There are quite a few schools of thought concerning effective call-to-action strategies. Hopefully, I've hit upon some of the major factors below.
A compelling call to action - is the key ingredient in every marketing plan. In post card and email campaigns, you’re limited in scope to a very small space in which to reinforce interest and tip prospects over the edge to buy. So what makes for an effective call to action?
Location Location Location - When my wife and I were writing the business plan for our Salon, she told me our success depended heavily on location. In fact, she repeated location, location, location over and over. Why? In the hair styling industry, you need a constant flow of walk-in traffic to augment your existing clientele – if you want to maximize your growth. It’s not much different cross-industry.
You need to capture - your prospects attention immediately
In an email broadcast, positioning your call to action above the scroll puts your message where? In the preview pane ! Lots of folks never scan beyond their preview panes. In a world dominated by immediate gratification, this compares to being in the top ten of search engine results. You need to capture your prospects attention immediately. How? Location ! You want them to be able to simply glance at the preview and click.
Multiple calls to action - Is just one call to action enough? Strategists reason by giving multiple calls to the same action, in different sections of your broadcast, you lend weight to the call. The first call to action may be intriguing, prompting your prospect to read further (benefits/solutions), followed by second call to action that puts them over the top – they’re convinced. If you change up the wording or offer different solutions in multiple calls to action, you risk confusing your viewers.
Words and Emotions - Sales are emotional transactions. Setting the right tone puts your prospect in a buying posture. Using power words that demonstrate force (in your face) and personality make a strong impact. You’re looking to prompt specific reactions from their point of view. And it isn’t just the words – it’s their perception of the words. What’s more appealing to you (on the same product) – 20% off or $150 off? My guess would be $150 off. Why? Because 20% is an unknown quantity – it sounds good, but requires some calculation. I understand $150 off immediately.
Text or Images? - The goal is to draw attention to your call to action. Extensive testing has shown that what works for some doesn’t work for everyone – and changing up between text and images works better than locking into one or the other. A word of caution when using images for your call to action – some readers may have images disabled, so always add ALT text attributes to your images.

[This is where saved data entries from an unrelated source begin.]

Predictions of a model fitted to DFT for real and hypothetical materials (not calculations).

ML-r2SCAN run on MnAlW2O8 [Pc] finished: isotopically pure average lattice thermal conductivity at 300 K (r2SCAN, BTE) = 7 W/m·K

Values estimated by a neural network (not first-principles results):

Calculations on the point defect Ni_Cu in tetragonal CdCu2SiTe4 (I-42m, No. 121) with ML-r²SCAN+rVV10 with HSE06 band edges (remark: further charges may be stable) yield an acceptor level (0/1−) above Ev of 1.11 eV. Calculations on the point defect V_N in monoclinic MoMg3N4 (Pm, No. 6) with ML-HSE06 (remark: further charges may be stable) yield an acceptor level (0/1−) above Ev of 3.42 eV. With ML-r²SCAN with HSE06 band edges, we obtain for the point defect C_O in monoclinic Y2O3 (C2/m, No. 12) (remark: further charges may be stable) an acceptor level (0/1−) above Ev of 2.87 eV. With ML-r²SCAN with HSE06 band edges, we obtain for the point defect Pu_Hf in orthorhombic HfO2 (Pbca, No. 61) (remark: further charges may be stable) an acceptor level (0/1−) above Ev of 2.28 eV.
amorphous Ta59Si41 oxide / ML-r²SCAN with HSE06's shift (remark: a learned potential made the glass; this method failed a lab check) / estimated Tauc optical gap 4.99 eV
Mg₂ZnMnO₄ (I4̄2m, no. 121) / ML-DD-r²SCANH with spin-orbit coupling / estimated band-gap energy 3.97 eV
BeSiN₂(010) grown on rhombohedral MoS₂(0001) / ML-r²SCAN+rVV10 with HSE06 band edges / valence-band offset (BeSiN₂ minus MoS₂) -1.76 eV
interface of In₀.₂₅Al₀.₁₂₅Ga₀.₆₂₅As₀.₈₁₂₅P₀.₁₈₇₅ with AlAsP (P fraction 0.125) on GaAs(001) / ML-HSE06 + spin-orbit coupling (remark: this method failed a lab check) / valence-band offset (In₀.₂₅Al₀.₁₂₅Ga₀.₆₂₅As₀.₈₁₂₅P₀.₁₈₇₅ minus AlAs₀.₈₇₅P₀.₁₂₅) 0.55 eV
BaFeSbO₆ (P3̄1c, no. 163), chlorine-for-oxygen substitution / ML-HSE06 (remark: further charges may be stable) / (0/-1) thermodynamic transition level above the valence band edge 2.52 eV
Cu3TaTeS3 (R3m) / ML-r2SCAN / effective mass of electrons 1.18 m₀
Cs₁₀Th₂Bi₂O₉F₈ (C2/m, no. 12) / ML-r²SCAN+rVV10 / effective mass of electrons 1.07 m₀
YNiIn (Pnma) / ML-PBEsol / electrical resistivity at 300 K 44.5 μΩ cm
CsAuSe3 (C2/c) / ML-r2SCAN / effective mass of electrons 0.55 m₀
Ti2TcO6 (C2) / ML-r²SCANh (remark: without LO-TO splitting) / ω_max(Γ) 792 cm⁻¹
La18Hg3Ge6Te28S14 (Imma), (101) surface / ML-r²SCAN+rVV10 / surface energy γ 0.56 J/m²
Sb₂S₃(100)/BaCu₂S₂(001) / ML-r²SCAN+rVV10 (remark: this method failed a lab check) / ideal work of separation (W_sep) 0.72 J/m²
CaLa3ZrH3N6 (P21/c) / ML-r2SCAN / static k value 37.7
Ti₉Zn₇Pd₃Pt₂ (P1̄, no. 2) / ML-r2SCAN / plasma energy 1.97 eV
Pd(111) on HfO2(110) (polar orthorhombic hafnia structure) / ML-r²SCAN+rVV10 with HSE06 band edges / ΦBn 3.47 eV
Y₄CoAl₃W₄O₂₄ (P1, no. 1) / ML-r²SCAN+rVV10 / formation energy -3.00 eV atom⁻¹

Does size and color matter? - In testing, it’s been reported that bright colors outperform other colors, and orange, in particular, does very well. I’ve seen a lot of red calls to action, but subconsciously, red means STOP. A good test to determine if your call to action is the proper size and color is to stand about 10 feet away from your ad and see how easy it is to pick out.
My Recommendation to Increase Click Throughs - Wording is key. If possible, instead of using Buy Now, Buy, Order, Order Now or any similar wording, change your call to action to ADD TO CART. Put it where it’s easily seen and your conversion rates will increase.